In the borough of Paramus, NJ, a public worker employed by the Shade Tree and Parks Commission was recently suspended without pay for allegedly posting racist remarks on his Facebook page.
On January 19, which was Martin Luther King, Jr. Day, the employee allegedly posted a greeting on his personal Facebook page wishing everyone "a happy James Earl Ray day." (James Earl Ray assassinated King.) The employee's Facebook page also featured a Kentucky Fried Chicken ad superimposed over an image of the White House. A racist slur was also used in referring to President Obama.
Although there are no allegations that the employee posted these things using borough equipment or during work hours, the employee identified himself as a borough employee on the website. Following several complaint calls to borough administrators the next morning (Inauguration Day), the employee was suspended pending completion of an investigation by the Bergen County Prosecutors' Office and the Paramus Police Department of whether the posting could be considered a bias crime.

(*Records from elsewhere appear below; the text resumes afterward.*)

# Predictions of a model fitted to DFT for materials that may not exist

* Ac3O4 (space group #164): ML-r²SCAN volumetric mass density 8.65 g/cm3
* Ag2Ga2Se3S (space group #5): ML-r2SCAN+rVV10 and r2SCAN maximum longitudinal piezoelectric strain coefficient 7.0 pC/N
* Y4Ti9Bi2O27 (space group #164): ML-GW (G0W0@r2SCAN) estimated lowest direct energy gap with spin–orbit effects 4.09 eV
* SrCuScTe3 (space group #11): ML-r2SCAN+SOC spin-splitting energy ΔE (VB) 0.00 meV
* GeRh3 (space group #221): ML-r²SCAN vibrational Helmholtz free energy at 200 K 7.8 meV per atom
* Ag2TeS3 (space group Pnma): ML-r2SCAN+rVV10 shifted to the HSE06 gap RI at 589 nm (along c) 3.20
* SrZn2 (space group Imma): ML-r2SCAN+rVV10 Young's modulus (Y) 44.5 GPa
* PdIrTi4 (space group #162): ML-r2SCAN+rVV10 transverse sound velocity 2.91 km s⁻¹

The borough attorney will also look into whether the posting violates local workplace discrimination and employee conduct regulations. Borough code reportedly says employees can be fired for "conduct unbecoming of a public employee" or for harassing or discriminating against other employees.
The employee reportedly plans to consult an attorney about whether the borough's actions violated his First Amendment right to free speech (which, as a borough employee, he does have).
Public vs. Private
Public employers and the military have long used the "conduct unbecoming" standard to keep employees in line even when off-duty.
In the private sector, some employers include "morals clauses" in their employment contracts; similar to "conduct unbecoming," it allows them to terminate employees for questionable personal behavior. Important: Employees signing these employment contracts know in advance what types of private behavior may put their jobs at risk.
In an at-will employment relationship, however, things get a little cloudier, although, generally, employees post publicly at their own risk. Tip: Let employees know that they are not protected by a right to privacy when blogging or posting on the Internet. Even with a setting that imposes some restrictions on who could view a post (as is common on Facebook and MySpace), there is arguably very little or no reasonable expectation of privacy. And if an employee posts proprietary or confidential company information or defamatory comments, the employer could rightfully sue.
In all fairness, however, employers should only fire employees for an off-duty, legal activity if:
the activity harms the employer's reputation or product;
the activity renders the employee unable to work or appear at work; or
the activity makes the employee's co-workers reluctant to work with him.
Alert:
Some states have laws prohibiting employers from disciplining employees for lawful, off-duty conduct.
An employee's online postings may be considered protected concerted activity under the National Labor Relations Act (NLRA) if they discuss wages or other terms and conditions of employment.
Best practice: Before taking any disciplinary action against an employee for their off-duty online activity, check with legal counsel.